The two friars were also insulted by Don “You wicked and monstrous creatures…”(Grossman) and when the friars said “Senor, we are not wicked nor monstrous…”(Grossman) Don Quixote says “No soft words for me; I know who you are, perfidious rabble…”(Grossman). Don Quixote calls them wicked and monstrous, but it’s the term creature that worse; Don Quixote doesn’t think the friars are human. Yet even with that insult, the friars have enough dignity in themselves to call Don Quixote Senor, and to plead that they are not wicked and monstrous. Don Quixote just calls them another insult: perfidious rabble, perfidious means treacherous, and rabble means coward; Don Quixote is calling them treacherous cowards, but it doesn’t end there. After calling them perfidious rabble, Don Quixote grabs his lance, gets on his horse, and charges to one of the friars, the innocent helpless friar, and according to the narrator: “attacked the friar with so much ferocity and courage that if he had not allowed himself to fall off the mule, the friar would have been thrown to the ground and seriously injured or even killed.” Don Quixote intentions were to kill the friar, all because if his imaginative conquest. After the friar fell off the mule and on to ground Sancho Panza starts taking the clothes off for spoils, and what happens?
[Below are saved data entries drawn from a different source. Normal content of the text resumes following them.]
Relaxed structures: HfNbO4

The crystal structure of HfNbO4 was changed from R-3m to P21/c, Cmmm or I41/a. The composition was held, and the atoms and the lattice relaxed within each structure's symmetry.

HfNbO4 (P21/c), relaxed in PBE:
{"group": "P2_1/c", "cell": {"a": 5.778, "b": 4.859, "c": 5.837, "beta": 114.14}, "sites": [["Hf", "2a", 0, 0, 0], ["Nb", "2d", 0.5, 0, 0.5], ["O", "4e", 0.1556, 0.6941, 0.8526], ["O", "4e", 0.3563, 0.2037, 0.1606]]}

HfNbO4 (I41/a), relaxed in PBE:
{"group": "I4_1/a", "origin": 2, "cell": {"a": 5.091, "c": 10.441}, "sites": [["Hf", "4b", 0, 0.25, 0.625], ["Nb", "4a", 0, 0.25, 0.125], ["O", "16f", 0.2129, 0.4875, 0.7815]]}

Relaxed structures from a DFT study of interstitial F in BaTiO3 (R3m)

They can include metastable forms and reference structures, such as a clean host or a free molecule. Learned potentials proposed many of the starting structures, and made any amorphous part.

A periodic cell (Ba26FO78Ti26, charge +2, atomic moments summing to 0.9 μB), relaxed in r2SCAN:
131
Lattice="-2.8399 11.4772 -4.6628 -8.5196 -1.6396 -9.3255 -5.6797 6.5584 9.3255" pbc="T T T"
Ba -11.353 9.839 -13.974
O -9.892 4.084 -11.58
O -9.981 9.03 -11.549
Ti -11.378 9.853 -10.562
Ba -8.535 8.196 -9.316
O -8.521 3.246 -9.207
O -10.003 5.736 -9.223
O -11.386 8.151 -9.221
O -12.808 10.678 -9.226
O -9.929 10.671 -9.22
O -7.134 10.666 -9.218
O -14.204 13.098 -9.208
Ti -8.514 1.621 -8.227
Ti -11.366 6.565 -8.215
Ti -8.53 11.475 -8.239
Ba -8.541 4.92 -6.982
Ba -11.368 9.843 -6.99
Ba -5.69 9.837 -6.997
O -8.522 -0.023 -6.886
O -9.962 2.471 -6.856
O -7.066 2.473 -6.873
O -11.375 4.885 -6.878
O -5.685 4.876 -6.894
O -12.799 7.367 -6.907
O -9.946 7.384 -6.905
O -7.158 7.402 -6.912
O -8.542 9.812 -6.892
O -12.757 12.316 -6.892
O -9.964 12.319 -6.888
Ti -11.375 3.275 -5.862
Ti -5.729 3.301 -5.868
Ti -8.55 8.213 -5.91
Ti -11.371 13.113 -5.907
Ba -5.744 6.588 -4.782
Ba -14.176 11.487 -4.663
Ba -8.539 11.466 -4.664
Ba -8.529 1.642 -4.644
O -5.68 1.617 -4.557
O -4.203 4.101 -4.578
O -8.52 6.53 -4.552
Ba -11.364 6.552 -4.644
O -12.742 9.025 -4.569
O -9.964 9.025 -4.563
O -7.085 9.049 -4.558
O -11.357 11.451 -4.559
O -5.687 11.479 -4.57
O -15.61 13.944 -4.551
O -12.815 13.944 -4.554
O -9.903 4.119 -4.536
O -7.094 4.119 -4.549
O -4.312 9.021 -4.517
O -9.918 13.962 -4.544
Ti -8.533 4.93 -3.553
Ti -11.371 9.831 -3.583
Ti -5.691 9.918 -3.619
Ti -14.214 14.748 -3.565
O -4.707 6.391 -2.422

The Narrator says “The servants… attacked Sancho and knocked him down, and leaving no hair in his beard unscathed, they kicked him, breathless, and senseless and left him lying on the ground.” Sancho Panza helps Don Quixote’s “dream” and get knocked out, and where was Don Quixote? Talking to the woman in the carriage saying “O beauteous lady, thou canst do thy person as thou wishest, for the arrogance of thy captons here lieth on the ground, anguished by this my mighty arm… know that I am called Don Quixote of La Mancha…”. Don Quixote, doing all this evil and for what? Don Quixote is the wicked and monstrous creature, he is the perfidious rabble, he has no concerns for Sancho Panza, lying unconscious for his master’s bidding, and he doesn’t know the difference from being a valiant knight and a heartless man, who looks at one person and thinks that he should be dead. Don Quixote is no knight.